▶ **DOCUMENT TEXT**
Deriving new continuous variable out of logistic regression coefficients - python-3.x

I have a set of independent variables X and set of values of dependent variable Y. The task at hand is binomial classification, i.e. predict whether debtor will default on his debt (1) or not (0).
After filtering out statistically insignificant variables and variables that bring about multicollinearity I am left with following summary of logistic regression model:
Accuracy ~0.87
Confusion matrix [[1038 254]
[72 1182]]
Parameters Coefficients
intercept -4.210
A 5.119
B 0.873
C -1.414
D 3.757
Now, I convert these coefficients into new continuous variable "default_probability" via log odds_ratio, i.e.
import math
e = math.e
power = (-4.210*1) + (A*5.119) + (B*0.873) + (C*-1.414) + (D*3.757)
default_probability = (e**power)/(1+(e**power))
When I divide my original dataset into quartiles according to this new continuos variable "default_probability", then:
1st quartile contains 65% of defaulted debts (577 out of 884 incidents)
2nd quartile contains 23% of defaulted debts (206 out of 884 incidents)
3rd quartile contains 9% of defaulted debts (77 out of 884 incidents)
4th quartile contains 3% of defaulted debts (24 out of 884 incidents)
At the same time:
overall quantity of debtors in 1st quartile - 1145
overall quantity of debtors in 1st quartile - 516
overall quantity of debtors in 1st quartile - 255
overall quantity of debtors in 1st quartile - 3043
I wanted to use "default probability" to surgically remove the most problematic credits by imposing the business-rule "no credit to the 1st quartile", but now I wonder whether it is "surgical" at all (by this rule I will lose (1145 - 577 = 568 "good" clients) and overall is it mathematically/logically correct to derive new continuous variables for the dataset out of the coefficients of logistic regression by the line of reasoning described above?

▶ **PROBLEMS AND TASKS**
1) Decide whether each statement agrees with the post on logistic regression coefficients, answering yes or no and quoting the words that settle it: (a) the task at hand is binomial classification; (b) the accuracy of the model is about 0.78; (c) the 2nd quartile contains 23% of defaulted debts.
2) List every parameter in the model summary of the post on logistic regression coefficients, including the intercept, together with its coefficient.

▶ **DATASET CONTENT**

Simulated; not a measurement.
{"formula": "Ag2InAlO4", "space_group": "P-3m1", "property": "self-trapping of a carrier as a small polaron", "of": {"carrier": "hole"}, "method": {"name": "r²SCAN supercell at one k-point, searched from several distortions in PBEsol, with the carrier's self-interaction avoided by taking its energy from an orbital of the distorted, neutral cell and its forces from a run with a twentieth of it", "program": "VASP 6.6.1, with our DFT code for the permittivities", "known_error": "In 34 cases in oxides and halides, of which only three were free holes, it agreed with measurement on whether a carrier traps itself."}, "notes": ["A starting distortion around a single atom was calculated for Ag and O, and for no other element.", "Only a few of the crystal's bonds and sites were distorted, so a trap elsewhere isn't ruled out.", "The remaining notes are on the crystal's structure and ground state.", "r²SCAN puts Cu's and Ag's filled d levels too high, so such a compound's gap is typically 0.8 to 1.5 eV too narrow, and can close."], "structure": {"cell": {"a": 3.071, "c": 12.557}, "sites": [["Ag", "2d", "1/3", "2/3", 0.2604], ["In", "1a", 0, 0, 0], ["Al", "1b", 0, 0, 0.5], ["O", "2d", "1/3", "2/3", 0.094], ["O", "2d", "1/3", "2/3", 0.4279]], "relaxed_in": "r²SCAN", "starting_structure": "a calculated one from the Open Quantum Materials Database"}, "values": {"trapping_energy_eV": 0.0}, "ground_state": {"method": "r²SCAN", "program": "our DFT code", "energy_above_hull_meV_per_atom": 96, "magnetic_order": "none"}, "notes_on_the_results": {"notes": ["The supercell has 96 atoms, and its images lie 10.6 Å apart. In that cell, at one mean-value k-point, away from Γ, VASP relaxed six starting distortions with PBEsol, in which none bound the hole, and then the likeliest of them with r²SCAN. In r²SCAN, at that k-point, the undistorted cell's highest filled orbital is 64% on Ag and 35% on O, counting only what lies within spheres about the atoms.", "No self-trapped hole was found. From the likeliest starting structure it spread too far to count as localised in both functionals, even when the forces that it exerts on the atoms were artificially increased. So the trapping energy is given as 0. A large polaron, wider than the cell, isn't ruled out."]}, "run_times": {"this_property": ["Our DFT code, r²SCAN single point (8 atoms, 144 k-points): 8 s on 4 vCPUs (Intel Xeon).", "Our DFT code, r²SCAN DFPT Γ-point phonons, permittivity and Born charges with their ground state (8 atoms, 225 k-points, further k-points of its own for the field's response): 31 s on 16 vCPUs (AMD EPYC).", "pydefect, finite-size charge corrections, 2 runs: 3 to 5 s each on 4 vCPUs (AMD EPYC)."]}}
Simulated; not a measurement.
{"material": "LaPd3S4", "space_group": "Pm-3n (223)", "method": "Plane-wave PAW DFT in our DFT code, on a perfect, fully ordered crystal, which may really be disordered, or stable only at another pressure or temperature. The main method, r²SCAN, relaxed it at 0 K within its space group, and searched its primitive cell for a lower electronic or magnetic state. Its Fermi surface is in r²SCAN, PBEsol, LAK (the meta-GGA of Lebeda, Aschebrock and Kümmel), HSE06 and r²SCAN with spin–orbit coupling, all from that structure and any moments, with no further search. Spin–orbit coupling is left out unless it's named. The interpolated bands were cut into sheets at a row of energies, for a thermal mean at 295 K, and Chambers's formula was summed over the electrons' semiclassical orbits on them, without magnetic breakdown. Except in any section on phonons, the scattering isn't calculated. Every state is assumed to have either the same mean free path λ or the same relaxation time, whose size then cancels from the weak-field Hall coefficient. In PBEsol and HSE06 the sheets are the program's coarser ones, since the run with the usual ones failed.", "definitions": "The Hall tensor R is that of E = (R B) × J, and is negative for electrons. Its mean is a third of its trace. The Hall density is 1/|eR|, from that mean, and counts the carriers only for a single round pocket. ρλ is the resistivity times an equal path, and its mean is that of the mean conductivity. The Hall mobility is the size of the mean R over the mean resistivity, so in an anisotropic metal it mixes directions. It's left out where the anisotropy is extreme, or puts it above the mobility for every choice of axes. The ballistic conductance is per area of the named plane. x lies along a, y in the plane of a and b, and z at right angles to both.", "tests": "Our tests, as shares of a Hall tensor's largest component (or of 0.5e-10 m³/C, if that is more), for assumed scattering: in the main method, finer meshes and sheets moved 4,153 metals' tensors at 0 K by a median 0.2%, nine in ten by 1% or less, and the worst by 56%. Coarser sheets, which stand in where the usual ones fail, moved about 60 mostly small cells' at 295 K by a median of under 1% (the larger ones' by under 2%), and by up to 13%, but for 145% in the most anisotropic. In PBEsol, VASP with BoltzTraP2 repeated 128 cells of up to 8 atoms within a median 3% for equal paths and 5% for equal times, though a tenth were over about 20% off, and the worst 74%. The finer settings moved the mean transverse magnetoresistance at 100 T nm by a median 0.3% of itself and up to 10%, and the coarser ones by up to 7%, where it's over 0.001%. HSE06's k-mesh is twice as coarse as the others', and neither it nor the phonons' meshes were tested.", "lab_check": "Our Hall coefficients missed their lab check, which was fixed beforehand for equal paths. In 15 nonmagnetic compounds at room temperature, two of them silicides and none an aluminide, the main method's differed from the measured ones by a median 61%, with one sign wrong, and 5 of 14 elements' signs were wrong too. For equal times the compounds' differed by 56%, with no sign wrong. With the phonons' own scattering they differed by 39%, with no sign wrong, in the 14 that gave a value. Most of the measurements are of films or were read off figures, and three doubtful ones were left out. Other studies of three of our worst misses, which we looked for only afterwards, differ from those used by up to tenfold and lie nearer to ours, so these figures may overstate our errors up to twofold.", "doubts": ["Some of these results are doubtful; see the notes after them."], "with_the_phonons'_scattering": "Its phonons weren't calculated, so its stability is unchecked too.", "Hall_coefficient_at_295_K_for_assumed_scattering_1e-10_m3_C": {"r²SCAN": {"equal_mean_free_paths": 2.58, "equal_relaxation_times": -6.74}, "PBEsol": {"equal_mean_free_paths": 1.81, "equal_relaxation_times": -6.94}, "LAK": {"equal_mean_free_paths": 2.76, "equal_relaxation_times": -6.67}, "HSE06": {"equal_mean_free_paths": 4.66, "equal_relaxation_times": -4.77}, "r²SCAN with spin–orbit coupling": {"equal_mean_free_paths": 2.92, "equal_relaxation_times": -5.14}}, "its_mean_for_equal_paths": {"sign": "All 5 methods with a value have it positive, though they share that assumption.", "range_across_methods_1e-10_m3_C": 2.85, "as_percent_of_their_mean_size": 97.0, "equal_times_give_the_opposite_sign_in": ["r²SCAN", "PBEsol", "LAK", "HSE06", "r²SCAN with spin–orbit coupling"]}, "by_band_in_r²SCAN_for_equal_paths": {"about": "The bands near the Fermi level, upwards in energy, but for those with next to no part. Two that a screw axis sticks together on a face of the zone count as one.", "bands": [{"percent_of_the_conductivity": 59.1, "part_of_the_mean_Hall_coefficient_1e-10_m3_C": 8.04}, {"percent_of_the_conductivity": 40.7, "part_of_the_mean_Hall_coefficient_1e-10_m3_C": -5.24}, {"percent_of_the_conductivity": 0.2, "part_of_the_mean_Hall_coefficient_1e-10_m3_C": -0.209}]}, "magnetoresistance": {"about": "The rise of the resistivity in a field, in % and to no finer than 0.001, for equal paths. It depends only on the field times the path. A mean is over fields and currents along x, y and z. These values have no lab check.", "transverse_mean": {"r²SCAN": {"100 T nm": 3.1, "1000 T nm": 69.0}, "PBEsol": {"100 T nm": 2.9, "1000 T nm": 66.0}, "LAK": {"100 T nm": 3.1, "1000 T nm": 71.0}, "HSE06": {"100 T nm": 3.1, "1000 T nm": 69.0}, "r²SCAN with spin–orbit coupling": {"100 T nm": 2.5, "1000 T nm": 69.0}}, "longitudinal_mean": {"r²SCAN": {"100 T nm": 1.7, "1000 T nm": 19.0}, "PBEsol": {"100 T nm": 1.6, "1000 T nm": 19.0}, "LAK": {"100 T nm": 1.7, "1000 T nm": 17.0}, "HSE06": {"100 T nm": 1.8, "1000 T nm": 18.0}, "r²SCAN with spin–orbit coupling": {"100 T nm": 1.2, "1000 T nm": 16.0}}}, "Fermi_surface": {"r²SCAN": {"rho_lambda_1e-16_ohm_m2": 28.6, "mean_speed_1e5_m_s": 3.52, "ballistic_conductance_1e15_S_m2": {"(001)": 0.236, "(110)": 0.262, "(111)": 0.276}}, "PBEsol": {"rho_lambda_1e-16_ohm_m2": 28.5, "mean_speed_1e5_m_s": 3.41, "ballistic_conductance_1e15_S_m2": {"(001)": 0.239, "(110)": 0.264, "(111)": 0.276}}, "LAK": {"rho_lambda_1e-16_ohm_m2": 29.4, "mean_speed_1e5_m_s": 3.47, "ballistic_conductance_1e15_S_m2": {"(001)": 0.229, "(110)": 0.255, "(111)": 0.269}}, "HSE06": {"rho_lambda_1e-16_ohm_m2": 29.6, "mean_speed_1e5_m_s": 4.15, "ballistic_conductance_1e15_S_m2": {"(001)": 0.226, "(110)": 0.253, "(111)": 0.268}}, "r²SCAN with spin–orbit coupling": {"rho_lambda_1e-16_ohm_m2": 30.2, "mean_speed_1e5_m_s": 3.35, "ballistic_conductance_1e15_S_m2": {"(001)": 0.221, "(110)": 0.248, "(111)": 0.262}}}, "at_0_K": {"Hall_coefficient_1e-10_m3_C": {"r²SCAN": {"equal_mean_free_paths": 7.89, "equal_relaxation_times": -5.62}}, "largest_change_of_a_component_with_finer_meshes_and_sheets_in_r²SCAN": {"equal_mean_free_paths": {"1e-10_m3_C": 0.021, "percent_of_the_largest_component": 0.3}, "equal_relaxation_times": {"1e-10_m3_C": 0.034, "percent_of_the_largest_component": 0.6}}}, "copper_calculated_likewise": {"Hall_coefficient_at_295_K_1e-10_m3_C": {"with_the_phonons'_scattering": {"r²SCAN": -0.399, "PBEsol": -0.389, "RPBE": -0.477}, "equal_mean_free_paths": {"r²SCAN": -0.357, "PBEsol": -0.358, "LAK": -0.35, "HSE06": -0.375}, "equal_relaxation_times": {"r²SCAN": -0.452, "PBEsol": -0.453, "LAK": -0.444, "HSE06": -0.472}}, "transverse_magnetoresistance_at_100_T_nm_percent": {"r²SCAN": 0.027, "PBEsol": 0.027, "LAK": 0.027, "HSE06": 0.028}}, "structure_in_r²SCAN": {"conventional_cell": {"lengths_A": [6.7673, 6.7673, 6.7673], "angles_deg": [90.0, 90.0, 90.0]}, "primitive_vectors_A": [[6.7673, 0.0, 0.0], [0.0, 6.7673, 0.0], [0.0, 0.0, 6.7673]], "fractional_sites": [["La", 0.0, 0.0, 0.0], ["La", 0.5, 0.5, 0.5], ["Pd", 0.25, 0.0, 0.5], ["Pd", 0.75, 0.0, 0.5], ["Pd", 0.5, 0.25, 0.0], ["Pd", 0.5, 0.75, 0.0], ["Pd", 0.0, 0.5, 0.25], ["Pd", 0.0, 0.5, 0.75], ["S", 0.25, 0.25, 0.25], ["S", 0.75, 0.75, 0.25], ["S", 0.75, 0.25, 0.75], ["S", 0.25, 0.75, 0.75], ["S", 0.75, 0.75, 0.75], ["S", 0.25, 0.25, 0.75], ["S", 0.25, 0.75, 0.25], ["S", 0.75, 0.25, 0.25]]}, "notes_on_the_results": {"doubts": ["In HSE06 the program warned of a possible lower state, with a gap or unpaired spins, though true metals can get that warning too. None was searched for.", "The mean Hall coefficient's sign depends on the scattering: r²SCAN's for equal paths is the opposite of that for equal times, and so may be wrong.", "In r²SCAN its bands' parts of the mean Hall coefficient for equal paths nearly cancel, so unequal scattering could change even its sign."]}, "run_times": ["r²SCAN relaxation of the crystal, with a search for lower electronic states, in our DFT code (16 atoms): 54 s on 32 vCPUs (AMD EPYC).", "r²SCAN Fermi sheets at 295 K, with their orbits in a magnetic field, in our DFT code (16 atoms): 333 s on 16 vCPUs (Intel Xeon).", "r²SCAN Fermi sheets at 0 K, with their orbits in a magnetic field, in our DFT code, 2 runs (16 atoms): 19 to 165 s each on 16 vCPUs (AMD EPYC, Intel Xeon).", "PBEsol Fermi sheets at 295 K, with their orbits in a magnetic field, in our DFT code, 2 runs (16 atoms): 40 to 122 s each on 16 vCPUs (Intel Xeon).", "LAK Fermi sheets at 295 K, with their orbits in a magnetic field, in our DFT code (16 atoms): 244 s on 16 vCPUs (AMD EPYC).", "HSE06 Fermi sheets at 295 K, with their orbits in a magnetic field, in our DFT code, 2 runs (16 atoms): 82 to 103 s each on 16 vCPUs (AMD EPYC, Intel Xeon).", "r²SCAN with spin–orbit coupling Fermi sheets at 295 K, with their orbits in a magnetic field, in our DFT code (16 atoms): 137 s on 16 vCPUs (AMD EPYC)."]}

▶ **RESULTS OF THE TASKS**
1)
(a) Yes: "The task at hand is binomial classification".
(b) No: "Accuracy ~0.87".
(c) Yes: "2nd quartile contains 23% of defaulted debts".

2)
- intercept: -4.210
- A: 5.119
- B: 0.873
- C: -1.414
- D: 3.757